A late lunch today; I’ve been busy. Still, I’ve collected quite a few articles related to college stuff:
- Admission Problems: The Application. UC has changed their admission process this year to not require the SAT Subject Exam. However, this has only served to confuse students, for UC states that the exam can help, but not hurt. In many ways, this is like the statement that merit aid is need blind—which is what we hope, but what we fear is that merit aid might be adjusted down for those with what the school perceives to be means.

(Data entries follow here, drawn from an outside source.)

DFT results

Task: estimate the LAK result for ordered Hf0.8Zr0.2Se2 (P-3m1).
Answer: calculated E_g^dir 1.417 eV

Q: What does r2SCAN+rVV10 give for Be12Cr (I4/mmm)?
A: The calculated band-gap energy is 0.0 eV.
When it is measured, the band gap is 0 eV (a metal, no gap).

Task: estimate the PBEsol+D3(BJ) result for 2H β-GaSe ((0001) in-plane biaxial strain of -1.2%) (remark: doubtful).
Answer: electron effective mass m* 0.11 m0
In the lab, unstrained GaSe (hexagonal, P63/mmc) shows an electron mass of 0.5 m_e (in the basal plane).

Q: What does PBE+D3(BJ) give for Mo2ReS8V (Pmm2) ((010) in-plane biaxial strain of +2%)?
A: The longest S bond length in the first coordination shell is 2.422 angstrom and the out-of-plane strain normal to (010) is -0.317 %.

Q: What does PBE give for a sheet of HfTaTe4 (+3% biaxial strain in its plane)?
A: The workfunction is 4.5 eV.

Q: What does r2SCAN+D3(BJ) give for a two-dimensional crystal of BiInTe3 (remark: doubtful)?
A: The conduction band minimum below the vacuum level is 4.6 eV.

Q: What does HSE06 give for a sheet of In3SbTe6?
A: The calculated E_g^dir is 1.068 eV.

Task: estimate the r2SCAN result for B2 MgPd (+3% uniaxial deformation along [001], cell otherwise fixed).
Answer: average nearest-neighbor distance 2.760 angstrom, smallest first-neighbour distance of palladium 2.760 angstrom and longest Pd bond length in the first coordination shell 2.760 angstrom

Task: estimate the LDA result for PbSSeSn (P4/mmm) (under uniaxial strain of +1% in the [110] direction).
Answer: cell volume per atom 26 Å³/atom

Task: estimate the PBE result for BaInScSi2 (Cmmm) ((001) in-plane biaxial strain of -2.4%).
Answer: a 10.71 angstrom, b 11.77 angstrom, lattice constant c 3.933 angstrom, ρ 4.733 g/cm3, average nearest-neighbor distance 2.766 angstrom and smallest first-neighbour distance of scandium 2.768 angstrom

Task: estimate the MACE-MPA-0 (machine-learned potential) result for Fe2Co4InSb (R-3m) (+6.75% shear strain between [11-20] and [1-100]).
Answer: strain energy per atom 15.57 meV per atom and shearing stress (τ) 5.545 GPa

Q: What does MACE-MPA-0 (machine-learned potential) give for PtPd2NiSi4 (Pm)?
A: The lowest optical phonon frequency at Γ (imaginary shown as negative) is 68.84 cm-1.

Q: What does Boltzmann equation in r2SCAN+rVV10 give for Al2SiTe (space group I-42d, No. 122)?
A: The relative coherence contribution to the lattice thermal conductivity at 300 K (BTE, r2SCAN) is 0.68 %, the lattice thermal conductivity anisotropy ratio κ_max/κ_min at 300 K (BTE, r2SCAN) is 1.11, the worst-direction phonon thermal conductivity k_ph at 300 K (Boltzmann transport, r2SCAN) is 14.95 W/m·K, the mean phonon Γ/ω at 300 K (r2SCAN BTE) is 0.68 % and the mean κ_lat at T = 300 K obtained by solving the phonon Boltzmann equation with r2SCAN force constants is 16.06 W/m·K.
PET-OMat-S (machine-learned potential) predicts that Ge1 Pt6 Ta1 [P4/mmm] (at 1.5 GPa) has a volume of 15.7 Å³ per atom.
PET-OMat-S (machine-learned potential) predicts that Cl1 La1 Te1 [P4/nmm] (-2.4% uniaxial strain along [110]) has an energy relative to the unstrained cell of 4.756 meV/atom and a uniaxial stress, positive in tension of -2.267 GPa.
DFT (PBE) gives As3 Ga3 In1 Sb1 [Pmm2] an energy of formation of -0.25 eV per atom.
PBE+U predicts that Cs3CoF5 [P4/mbm] has a largest spin moment on one atom of 2.730 μB.
DFT (PBEsol) gives Ag1 Ge2 Y2 [P4/mbm] (+1% biaxial strain in the (100) plane) (remark: doubtful: the average over energy may be far from the value at the Fermi level itself, and can even change the other way) a density of states within about 0.2 eV of the Fermi level of 0.498 states/eV per atom.
DFT (r2SCAN) predicts that NiY2O4 [I4/mmm] has a density of states within about 0.2 eV of the Fermi level of 0.058 states/eV per atom, a spin polarisation near the Fermi level of -6.22 % and a largest spin moment on one atom of 1.642 μB.
rSCAN gives Co1 Si1 W1 [Amm2] (-0.8% uniaxial strain along [010]) a density of states within about 0.4 eV of the Fermi level of 0.546 states/eV per atom.
PET-OMAD-S (machine-learned potential) gives S8 Sn2 Ti1 Zr1 [C2/m] a lowest optical phonon at the zone centre (negative if imaginary) of 33.22 cm⁻¹.
DFT (LDA) predicts that CdCl2-type NiCl2 [R-3m] (remark: without LO-TO splitting) has a top optical phonon of 284 cm⁻¹.
Experiment gives PbBiO2Cl (Cmcm) a volume of 19.49 Å³/atom (diffraction). PET-MAD-S 1.6 (machine-learned potential) gives perite (PbBiO2Cl) a volume of 19.8 Å³ per atom.
DFT (PBE) gives Ca1 Fe1 O4 Pb2 [Pmmm] a net moment of 0.41 μB per atom.
DFT (PBE) gives Br2 Li4 S2 Sr1 [P4/mmm] a density of 2.621 g/cm³, a mean distance to the nearest neighbour of 2.558 Å, a lattice constant a of 4.457 Å, a lattice constant c of 10.82 Å and a mean distance from the S site to its 4 nearest neighbours of 2.358 Å.
In the lab, Fe (Fm-3m) shows a volume of 11.89 Å³/atom (diffraction). DFT (PBE) gives fcc elemental iron (remark: not the ground state) a volume of 10.5 Å³ per atom.
hybrid DFT (HSE06) predicts that Cd2 Cl3 I3 Tl2 [P-4m2] has a theoretical smallest direct gap of 2.376 eV.
r2SCAN+D3(BJ) gives CdPTe3 [C2/m] a mean electron mass of 0.35 electron masses.
hybrid DFT (HSE06) gives B1 Ga3 N8 Sc4 [Pm] (at 3 GPa) a theoretical smallest direct gap of 3.416 eV.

DFT results

We ran DFT (PBEsol) on Ni2AuGa in Fm-3m and found that its V/N is 12.8 Å³/atom. We ran DD-RSH-CAM on Rb2AcYTe4 in P2/m and found that its calculated band gap is 2.73 eV. We ran optB86b-vdW on Y3AlN4 in R3m and found that its calculated minimum direct band gap is 2.253 eV. When BaLaCu4 in P6/mmm is calculated with AM05 (remark: doubtful), the DOS near E_F (about ±0.2 eV) is 0.544 states/eV per atom. We ran DFT (r2SCAN) on Sc2InAl2N5 in I4mm and found that its directionally averaged hole effective mass (harmonic mean) is 0.559 m0. When Ba2Ag5BiS6 in C2/m is calculated with DFT (r2SCAN), the directionally averaged hole effective mass (harmonic mean) is 1.183 m0. When Mg2RhAl2In in C2/m is calculated with DFT (r2SCAN), the calculated density is 4.909 g/cm3, the mean nearest-neighbour (NN) spacing is 2.750 angstrom, the a is 8.965 angstrom, the lattice parameter b is 5.274 angstrom, the cell length c is 5.391 angstrom and the lattice parameter β (conventional cell) is 121.8 degrees. When magnesium indium selenide (MgIn2Se4) in I-42m (+1.6% biaxial strain parallel to (110)) is calculated with hybrid DFT (HSE06), the calculated minimum direct band gap is 1.892 eV, the energy relative to the unstrained structure is 3.072 meV per atom and the avg. in-plane stress (+ = tension) is 1.041 GPa.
Calculated properties

We ran LAK on HfZr₃Si₄ [No. 6] and found that its density of states within about 0.2 eV of the Fermi energy is 0.220 states/eV per atom.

Calculated properties

- Ni₂InAlO₅ [P2₁/m]: r²SCAN+U energy of formation -2.0 eV per atom
- Ti₂N₂S(0001) slab [P6₃/mmc]: DFT (r2SCAN) ionization potential 6.8 eV
- SrCa₃Pb₂Sn₂Po₆Te₂(101) slab [Fmmm]: r²SCAN+rVV10 surface energy 0.5 J/m²
- Ni₂Fe₃Te₃ [Cmcm]: DFT (r2SCAN) volume 18 Å³ per atom
- YThFe₂B₂ [P4mm]: DFT (r2SCAN) volume 17 Å³ per atom
- TmFePd₆(100) slab [Fm3̄m]: DFT (r2SCAN) surface energy 1.7 J/m²
- Y₃CuO₅ [P2₁/m], spin-paired calculation: DFT (r2SCAN) density 5.33 g/cm³, cohesive energy 6.63 eV/atom
- Y5P4 [I4/m]: hybrid DFT (HSE06) volume 25 Å³ per atom
- KMn₄Fe₂O₁₁(OH) [C2/m]: r²SCAN+U energy of formation -1.8 eV per atom
- KAl2TaO6 [C2/m]: hybrid DFT (HSE06) calculated least direct gap 4.55 eV
- Zr9VO20 [P1]: hybrid DFT (HSE06) largest atomic moment 0.78 μB, magnetisation 0.03 T, lead of parallel spins over the best other order 0.0 meV per magnetic atom
- B₃P₃N₈ [P1̄], spin-paired calculation: hybrid DFT (HSE06) volume 8 Å³ per atom
- ZnFe₃(P₂O₇)₂ [P2₁/c]: r²SCAN+U (remark: not an altermagnet, but too close in energy to one to be ranked) spin polarisation of a current along its best direction 0.00 %, largest altermagnetic splitting 0.00 eV, mean altermagnetic splitting 0.000 eV
- Zn2SiO4 [Imma], (011) surface: DFT (r2SCAN) ionization potential 6.7 eV
- YIrB [P2₁/c]: DFT (r2SCAN) volume 17 Å³ per atom
- GdGaO₂ [R3̄m]: DFT (r2SCAN) energy of formation -2.7 eV per atom
- YS₂ [P2₁/c]: r²SCAN+rVV10 net moment 0.0 μB per atom
- As2TeSeS [P21/m]: hybrid DFT (HSE06) calculated band gap 0.9 eV
- MgGeSb₂ [I4̄2d]: DFT (r2SCAN) volume 31 Å³ per atom
- Nb₅N₄ [P31m]: DFT (r2SCAN) density 8.28 g/cm³, energy above competing phases 49 meV/atom, cohesive energy 6.90 eV/atom, states at Fermi level 0.29 per eV per atom
- NbB₆ [R3̄m]: the RPA on the bulk modulus (on r²SCAN's orbitals) bulk modulus by the RPA 257 GPa
- Ti₂Mn₂FeSn [P3̄m1]: DFT (r2SCAN) net moment 1.0 μB per atom
- Cu₂WReO₆ [R3̄]: r²SCAN+U net moment 0.0 μB per atom
- GeRuSiO₆ [P2₁]: DFT (r2SCAN) volume 11 Å³ per atom
- Ge2Se5 [C2221]: r²SCAN+rVV10 energy of formation -0.2 eV per atom
- MgCdZn₂O₄(102) slab [I4̄2m]: DFT (r2SCAN) surface energy 1.1 J/m²
- Cr2Te2S [Pbcn]: r²SCAN+rVV10 net moment 1.2 μB per atom
- Sc₂Fe₃Si₃ [P4/nmm], compare: mixture: DFT (LDA) calculated band gap in LDA 0.00 eV
- Mn₂O(PO₄) [C2/c]: r²SCAN+U lead of the best altermagnetic order over the best other -0.2 meV per magnetic atom
- MnFe₃Si₄(213̄1) slab [R3]: DFT (r2SCAN) surface energy 2.1 J/m²
- Ba2NiAs2 [Cmce]: DFT (r2SCAN) volume 30 Å³ per atom
- ScGa₂CrSe₆ [Cm]: r²SCAN+rVV10 density 5.15 g/cm³, energy above competing phases 74 meV/atom, cohesive energy 4.01 eV/atom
{"compound": "amorphous La20Al20O60", "system": "substitutional titanium impurity at the lanthanum site", "method": "HSE06", "remark": "this method failed its lab check; a learned potential made the glass", "SD of the (+1/0) level above E_V over sites [eV]": 0.10, "SD of the (0/-1) level above E_V over sites [eV]": 0.10}
{"compound": "amorphous 42.6Al2O3–36.8SiO2–16.2TiO2–4.4La2O3 (mol%)", "method": "r²SCAN+rVV10", "remark": "a learned potential made the glass", "harmonic lattice specific heat C_V at 100 K [J g⁻¹ K⁻¹]": 0.225, "harmonic lattice specific heat C_V at 150 K [J g⁻¹ K⁻¹]": 0.373, "harmonic lattice specific heat C_V at 200 K [J g⁻¹ K⁻¹]": 0.500, "harmonic lattice specific heat C_V at 250 K [J g⁻¹ K⁻¹]": 0.604, "harmonic lattice specific heat C_V at 300 K [J g⁻¹ K⁻¹]": 0.687, "harmonic lattice specific heat C_V at 400 K [J g⁻¹ K⁻¹]": 0.805}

vdW-DF-cx predicts that F2OTl4 (space group I-42m, no. 121) has a magnetic moment of 0.00 μB per atom. DFT (r2SCAN) gives CLa3N3Th (space group Pm-3m, no. 221) a magnetic moment of 0.00 μB per atom.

crystal  space group  functional  result
MnIr2Al4  R-3m  r²SCAN  bulk modulus 168 GPa
Pb4SSe2Te  R3m  PET-MAD-S 1.6 (machine-learned potential)  Voigt–Reuss–Hill shear modulus 22.98 GPa; isotropic Young's modulus in the Voigt–Reuss–Hill (VRH) scheme 59.27 GPa; elastic tensor component C11 76.04 GPa; elastic tensor component C12 26.72 GPa; elastic tensor component C13 37.96 GPa; elastic tensor component C33 64.97 GPa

- Admission Problems: Paying for It. College finances have really been in the news today. USA Today is reporting how tuition and fees at public colleges have risen more than 8% this year, which is more than double the inflation rate, and is occuring in the face of a drop in family income. This is because states often would rather invest in prisons than students. Supposedly, there a rise in federal student aid — including tax credits and deductions. President Obama is trying to help (a little) by offering some relief on student loan payments, but that doesn’t help with the basic college costs. As the NY Times has noted, these costs are increasingly being shifted to families… and particularly, middle-class families. Of course, Ron Paul’s solution is to eliminate the federal student loan program as well as the Department of Education.
- Understanding Financial Aid. You might ask what the Dept of Education does for you. Here’s an example: They are working to ensure that the financial aid award letters you receive from a university are clear and are not misleading. Here’s an example from the article of the misdirection: In one common practice, for example, colleges highlight the total “out of pocket” cost for attending. The figure is intended to give students an estimate of how much they’d have to pay after outright awards, such as grants and scholarships are factored in. But in calculating the “out of pocket” figure, some schools also reduce the total bill by the amount students would have to borrow – even though loans accrue interest and ultimately push up a student’s costs. The DoEducation has a draft form, and is asking for your feedback. Of course, the dept isn’t perfect: they accidently exposed student personal financial information for a few minutes while doing a site upgrade.
- Cultural Sensitivity. Students from Ohio State are imparting a significant message: If you dress up for Halloween, don’t dress as a stereotype. In other words, eschew the ethnic costumes, and don’t reduce cultures to stereotypical or insensitive costumes.